Last time, we managed to break a single-byte key XOR cipher. This might not be useful in practice, but is a necessary stepping stone to understand more advanced cryptographic attacks.

To further drive home this point, we’re going to use the same attack to target multiple potential ciphertexts all at once.

Detect single-character XOR

One of the 60-character strings in this file has been encrypted by single-character XOR.

Find it.

(Your code from #3 should help.)

Refactoring for usability

First things first, we need to update our procedural code from last time to make it a bit more reusable. This means wrapping our cracking code in functions so we can invoke it again and again:

function attemptSingleByteXor(Bytes $cipher): Bytes
{
  $candidates = [];
  for($byte = 0; $byte < 256; $byte++) {
    $key = new Bytes(str_repeat(chr($byte), $cipher->length()));

    $score = scoreEnglishPhrase($cipher->xor($key)->asRaw());

    $candidates[$byte] = $score;
  }

  // Sort the most likely candidates first
  arsort($candidates);

  $best = array_key_first($candidates);
  $key = new Bytes(str_repeat(chr($best), $cipher->length()));

  return $cipher->xor($key);
}

This function will always return a Bytes object that’s a proper candidate for a decrypted plaintext. However, that doesn’t mean that it’s always returned something we can read. We can test things against yesterday’s exercise pretty easily:

$cipher = Bytes::fromHex('1b37373331363f78151b7f2b783431333d78397828372d363c78373e783a393b3736');

echo attemptSingleByteXor($cipher)->asRaw();

But once we load up the full list of candidate strings, we might get gibberish in response.

The full exercise

First, we’ll need to pull in our list of hex-encoded strings. Then, one at a time, we’ll pass them through our cracking function to try to get some intelligible response.

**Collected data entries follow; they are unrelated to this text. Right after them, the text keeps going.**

gaseous Mo(NtBu)Cl (name: (tert-butylimido)chloromolybdenum) was studied in ωB97M-V//ωB97X-D3(BJ), where its Mo 5s weight in the hole orbital created by vertical ionization equals 43 %, its Mo 4d weight in the hole orbital created by vertical ionization equals 41 %, its N 2p weight in the hole orbital created by vertical ionization equals 6 %, its hole-orbital weight outside the occupied free-atom shells (vertical ionization) equals 5 % and its root-mean-square radius of the orbital emptied on vertical ionisation equals 1.7 angstrom. Within ωB97M-V//ωB97X-D3(BJ), gaseous MoO(NH2) (name: amidooxomolybdenum) is found to have a Mo 5s weight in the hole orbital created by vertical ionization of 46 %, a Mo 4d weight in the hole orbital created by vertical ionization of 30 %, an O 2p weight in the hole orbital created by vertical ionization of 15 %, a hole-orbital weight outside the occupied free-atom shells (vertical ionization) of 9 % and a root-mean-square radius of the orbital emptied on vertical ionisation of 1.7 angstrom. gaseous MoH(CO) (name: carbonylhydridomolybdenum) was studied in ωB97M-V//ωB97X-D3(BJ), where its Mo 5s weight in the hole orbital created by vertical ionization equals 50 %, its Mo 4d weight in the hole orbital created by vertical ionization equals 36 %, its H 1s weight in the hole orbital created by vertical ionization equals 11 % and its root-mean-square radius of the orbital emptied on vertical ionisation equals 1.7 angstrom.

Sc4NbCo5 (P4/mmm), (110) surface, 8.7 Å film; r²SCAN; net spin moment 0.24 Bohr magnetons per atom
EuPd$_3$, (111) surface slab, roughly 7 angstroms thick; GGA-PBEsol; net spin moment 1.60 Bohr magnetons per atom
tetragonal MgMnPd$_6$ (I4mm), (100) face, 9.7 Å thin film; HSE; net spin moment 0.72 Bohr magnetons per atom
VPt4S3Se7 (Cm), sheet, 1 layer; rVV10; net spin moment 0.07 Bohr magnetons per atom
orthorhombic Mn$_2$IrRh$_2$PtAlGa (I2$_1$2$_1$2$_1$); GGA-PBEsol; net spin moment 1.11 Bohr magnetons per atom
tetragonal NbVMn$_2$ (P4/mmm), (110) face, 8.3 Å thin film; vdW-DF2 (remark: doubtful: the run may have ended in a false, metastable or unconverged electronic or spin state); net spin moment 0.02 Bohr magnetons per atom
MnCuGa (P-62m); vdW-DF-cx; net spin moment 1.05 Bohr magnetons per atom
triclinic Co$_2$Pt$_3$NiCuAu (P$\bar{1}$); r²SCAN; net spin moment 0.68 Bohr magnetons per atom
quaternary Heusler TiFeCoSn, (110) face, 4.2 Å thin film; DFT-LDA; net spin moment 0.13 Bohr magnetons per atom
tetragonal Pu$_2$Ni$_2$Sn (P4/mbm), (100) face, 3.5 Å thin film; HISS (remark: not the ground state); net spin moment 2.10 Bohr magnetons per atom
TaCo5Al4 (P4/mmm), (101) surface, 8.2 Å film; mBEEF; net spin moment 0.44 Bohr magnetons per atom
orthorhombic ZrMnGe (Pnma), (010) face, 7.4 Å thin film; GGA-PBEsol; net spin moment 0.70 Bohr magnetons per atom
triclinic VO$_2$ (vanadium(IV) oxide) (P$\bar{1}$), (100) face, 9.2 Å thin film; HSEsol; net spin moment 0.33 Bohr magnetons per atom
cubic BaSrCrNbO$_6$ (F$\bar{4}$3m); r2SCAN-L (remark: not the ground state); net spin moment 0.30 Bohr magnetons per atom
Co4Ni3 (P63/m), (0001) surface, 7.9 Å film; HSE; net spin moment 1.49 Bohr magnetons per atom
orthorhombic Mn$_2$Pt$_5$Zn (Pbam); GGA-PBEsol; net spin moment 1.06 Bohr magnetons per atom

To ensure things are intelligible, we’ll pass the resulting raw text again through scoreEnglishPhrase(). Then we’ll collect an array mapping Bytes to their scores so we can check (again naively) for the highest scoring candidate.

$candidates = [];
$fp = fopen('ciphers.txt', 'r');
if ($fp) {
  while (($buffer = fgets($fp, 4906)) !== false) {
    $line = trim(preg_replace('/\s+/', '', $buffer));
    $cipher = Bytes::fromHex($line);

    $plaintext = attemptSingleByteXor($cipher)->asRaw();

    $candidates[$plaintext] = scoreEnglishPhrase($plaintext);
  }

  fclose($fp);
}

// Sort the most likely candidates first
arsort($candidates);

$best = array_key_first($candidates);
echo $best;

Now that we’ve iterated across our entire file of candidates, we’ve discovered Now that the party is jumping is the hidden plaintext.